The number of people living on the streets has increased dramatically in recent years in Germany. The Community of Sant'Egidio has for years been at the side of these people in a work of solidarity and friendship in several German cities. In Munich, apart from the itinerant dinners at the central station and other places, a soup-kitchen has been now open for one year in the parish of St. Sylvester, where the community gathers for the evening prayer. In Würzburg, for many years now, the soup-kitchen, in the district of Zellerau, has become a point of reference for many poor people.
The illness and death of so many homeless people are a request for companionship and solace to which there is often no response. In big cities like Berlin, Hamburg and Munich almost 50 % of people are buried in an anonymous way. Their name no longer exists and there is no-one at the burial.
The liturgy to commemorate those who died on the street and in solitude has a long history, from Rome, from the memory of Modesta Valenti, a homeless woman, left in agony for hours in Rome's central station amid general indifference.
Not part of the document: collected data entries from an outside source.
ordered Cs0.5Li0.5ZnBr3 [I4/mcm, tetragonal] by r2SCAN+rVV10 -> calculated band gap 4.62 eV
USeS [P4/nmm] by r²SCAN -> magnetization M 0.00 Bohr magnetons per atom [measured: USeS (Pnma): net moment 0.363 μB/atom (at 2 K, by SQUID magnetometry, on a single crystal)]
Si7B6O23 [Ima2, orthorhombic] by r²SCAN -> calculated density 1.21 g/cm^3, energy above the convex hull of competing phases 41 meV per atom, cohesive energy 6.54 eV atom⁻¹
BiTa7O19 [P-6c2, hexagonal] by r2SCAN+rVV10 -> magnetization M 0.00 Bohr magnetons per atom
ordered RbI0.25Br0.75 [Pm-3m, cubic] by rev-vdW-DF2 -> calculated density 3.42 g/cm^3, energy above the convex hull of competing phases 14 meV per atom
Cu2Sb-type MnFeAs by r²SCAN -> calculated density 7.03 g/cm^3, energy above the convex hull of competing phases 4 meV per atom, cohesive energy 3.88 eV atom⁻¹, DOS(EF) 0.34 per eV per atom
CoAlO3 [C2/m, monoclinic] by r2SCAN+U -> calculated density 4.77 g/cm^3, energy above the convex hull of competing phases 87 meV per atom
Mn4Ta2O9 [P-3c1] by r2SCAN+U -> enthalpy of formation -2.62 eV atom⁻¹
AgInCr2Te4 [I-42m] by r2SCAN+rVV10 -> enthalpy of formation -0.22 eV atom⁻¹
UMn4P2 [P42/mnm, tetragonal] by r2SCAN+rVV10 -> enthalpy of formation -0.66 eV atom⁻¹
ScSeCl [Pmmn] by r2SCAN+rVV10 -> calculated density 3.58 g/cm^3, energy above the convex hull of competing phases 13 meV per atom, cohesive energy 4.94 eV atom⁻¹
YRh2 [Fd-3m, cubic] by r²SCAN -> incompressibility 167 GPa
TlMo3O8 [P-3m1] by r²SCAN -> magnetization M 0.00 Bohr magnetons per atom
CrNiSi [Pnma], no spin by r²SCAN -> G 85 GPa, Young's modulus E 228 GPa
K2P2S6 [Immm, orthorhombic], gap: HSE06, wavelength: 589, thickness: 500 by r2SCAN+rVV10 with independent particles and HSE06's gap -> high-frequency dielectric constant ε∞ in the independent-particle approximation 4.44
Cs3AuF4 [Pm-3m, cubic] by r²SCAN -> cell volume per atom 24.2 A^3/atom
With PBEsol+D3(BJ), we obtain for monoclinic Al2ScAg3O6 (space group C2/m) (remark: doubtful) a directional harmonic mean hole mass ⟨1/mh*⟩⁻¹ of 2.489 mₑ.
trigonal Sb2Te(0001)/cubic CuCl(110) interface / r²SCAN+rVV10 with HSE06 band edges (remark: this method failed a lab check: a barrier's change between two metals on one substrate) / electron barrier height 1.34 eV / hole barrier height 1.02 eV
Pnma Sb2Se3(101) on P4/nmm LaOCl(001) / r²SCAN+rVV10 / work of separation per unit area 0.24 J m-2 / shortest distance across the interface 3.25 Å / interface dipole -0.36 eV
Ta/AlGaN2(0001) interface / r²SCAN with HSE06 band edges (remark: this method failed its lab check) / electron barrier height 1.55 eV / hole barrier height 2.63 eV
ScIr/InGaAs2(001) interface / r2SCAN / specific interfacial energy 0.43 J m-2
Fm-3m Pt(111) on Fd-3m YRh2(111) / r²SCAN+rVV10 / work of separation per unit area 4.67 J m-2 / shortest distance across the interface 2.65 Å / junction contact potential 2.18 eV
h-BN monolayer/Zr(0001) interface / r²SCAN+rVV10 with HSE06 band edges / electron barrier height 1.822 eV / hole barrier height 3.799 eV
orthorhombic SrIn2O4(001)/tetragonal Cs2HgO2(001) heterostructure / r²SCAN+rVV10 with HSE06 band edges / VBO (SrIn2O4 relative to Cs2HgO2) -0.74 eV / CBO (SrIn2O4 relative to Cs2HgO2) -0.66 eV
tetragonal Ba2CaWO6(101)/monoclinic InGa3N4(010) [wurtzite (11-20)] heterostructure / r²SCAN+rVV10 with HSE06 band edges / VBO (Ba2CaWO6 relative to InGa3N4) -0.92 eV / CBO (Ba2CaWO6 relative to InGa3N4) 1.14 eV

Calculated properties

Compound; Case; Method; d_Cl-Zr [Å]
gaseous zirconium tetrachloride (ZrCl4); "Cl atom (bonded to Zr; one of 4 alike), single molecule in vacuum"; r²SCAN+rVV10; 2.32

Calculated properties

The point defect Co_{Si} in 4H-SiC (4H polytype, charge -1, spin 2, on the hexagonal site of Si, about Cs symmetry, nucleus: Co with 4 C at 1.98 to 2.00 Å, part of the defect and with the most spin) was studied in hybrid DFT (HSE06) (remark: transition-metal guests' couplings missed their lab check; the ground state is unsure; the orbital term is left out, and may be large), where its ⁵⁹Co principal A value of smallest magnitude equals -9.01 MHz, its principal component of A(⁵⁹Co) with intermediate magnitude equals -131 MHz, its principal value of A(⁵⁹Co) with the largest absolute value equals -132 MHz and its core-polarization contribution to the isotropic hyperfine coupling of ⁵⁹Co equals -166 MHz.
| Compound | Space group | Theory | Shortest La–neighbor distance in the first coordination shell [Å] | Longest La bond length in the first coordination shell [Å] |
|---|---|---|---|---|
| LaBrCl₂ | Pm | DFT (PBEsol) | 2.905 | 3.104 |
| LaScSi2O7 | C2 | DFT (PBEsol) | 2.330 | 2.590 |
| LaYTaNbO₈ | P2 | DFT (PBEsol) | 2.390 | 2.572 |
| LaY₅O₉ | Cm | DFT (PBE) | 2.316 | 2.823 |
| LaY₃O₆ | Cm | DFT (PBEsol) | 2.313 | 2.725 |
| La₄Y₂O₉ | C2/m | DFT (PBE) | 2.342 | 2.689 |
| BaLaBiCl₈ | C2 | DFT (PBEsol) | 2.837 | 2.887 |
| LaCuSTe | P21/c | r2SCAN meta-GGA | 2.881 | 3.663 |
DFT results

| Formula | Symmetry | System | Theory | Remark | Substitutional energy [eV] |
|---|---|---|---|---|---|
| cobalt monoselenide (CoSe) | - | Te(Se) center in a sheet, 1 in 18 | SOGGA | - | 0.45 |
| orthorhombic BaAu2GaGe | No. 67 | Cu(Ga) center, 1 in 6 | PBEsol | doubtful | 0.96 |
| tetragonal Hf4RhAu | No. 123 | Ti(Hf) center (13-fold site), 1 in 16 | rev-vdW-DF2 | doubtful: it includes the strain energy of another functional's geometry | 0.24 |
| rhombohedral CoOsF6 | No. 148 | Cr(Co) center, 1 in 4 | r2SCAN | doubtful: two programs disagree under PBEsol | -2.41 |
| orthorhombic Zr4SiC2 | No. 63 | Cl(C) center, 1 in 8 | r2SCAN+SOC | doubtful: it includes the strain energy of another functional's geometry | 0.16 |
| rhombohedral Li2CaMgCl6 | No. 146 | Zn(Mg) center, 1 in 4 | PET-OMat-S (machine-learned potential) | - | 2.44 |
| orthorhombic La2Pd3AgP4 | No. 21 | Cu(Pd) center (4-fold site), 1 in 9 | HSE06 | - | 0.87 |
| tetragonal Ba2CuO4 | No. 139 | Co(Cu) center, 1 in 5 | r2SCAN+rVV10 | doubtful: it includes the strain energy of another functional's geometry | -2.16 |
| trigonal Y6CoSn2 | No. 157 | Al(Sn) center, 1 in 6 | r2SCAN | - | 1.21 |
| hexagonal tungsten silicide | No. 180 | Rh(W) center, 1 in 9 | SevenNet-0 (machine-learned potential) | - | -0.31 |
| Mg2SiO4 | Cmc21 | Te substituting for Mg (4-fold site), 1 in 20 | HSE06 | - | 9.40 |
| tetragonal Ca8Bi5S | No. 82 | Pb(Bi) center (site 1 of 2), 1 in 10 | HSE06 | doubtful: it includes the strain energy of another functional's geometry | 1.22 |
| In2Al2AsSb3 | Cm | Ge substituting for As (next to 3 Al and 1 In), 1 in 6 | PBEsol | doubtful | 0.80 |
| ScHfPt4In2 | P-6m2 | W substituting for Hf, 1 in 4 | HSE06 | - | 3.80 |
| hexagonal BaPd2Cu3 | No. 191 | Ag(Pd) center, 1 in 12 | MACE-MPA-0 (machine-learned potential) | - | 0.62 |
| Cu3PS4 | Pmn21 | Sn substituting for Cu (site 1 of 2), 1 in 12 | PBEsol | - | 1.78 |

In Würzburg, on 18 March, this year too, in an ecumenical celebration in central Marienkapelle, they remembered the names of hundreds of homeless friends. Since the death in 1989 of Fritz Werner Marschner, a homeless man well known in the city, the Community has given rise each year to an ecumenical memorial attended by many.
In the central cemetery of Würzburg the Community, with the help of other Christian organisations, has built a chapel in which the poor have been buried for years, who would otherwise be buried in mass graves in an anonymous way.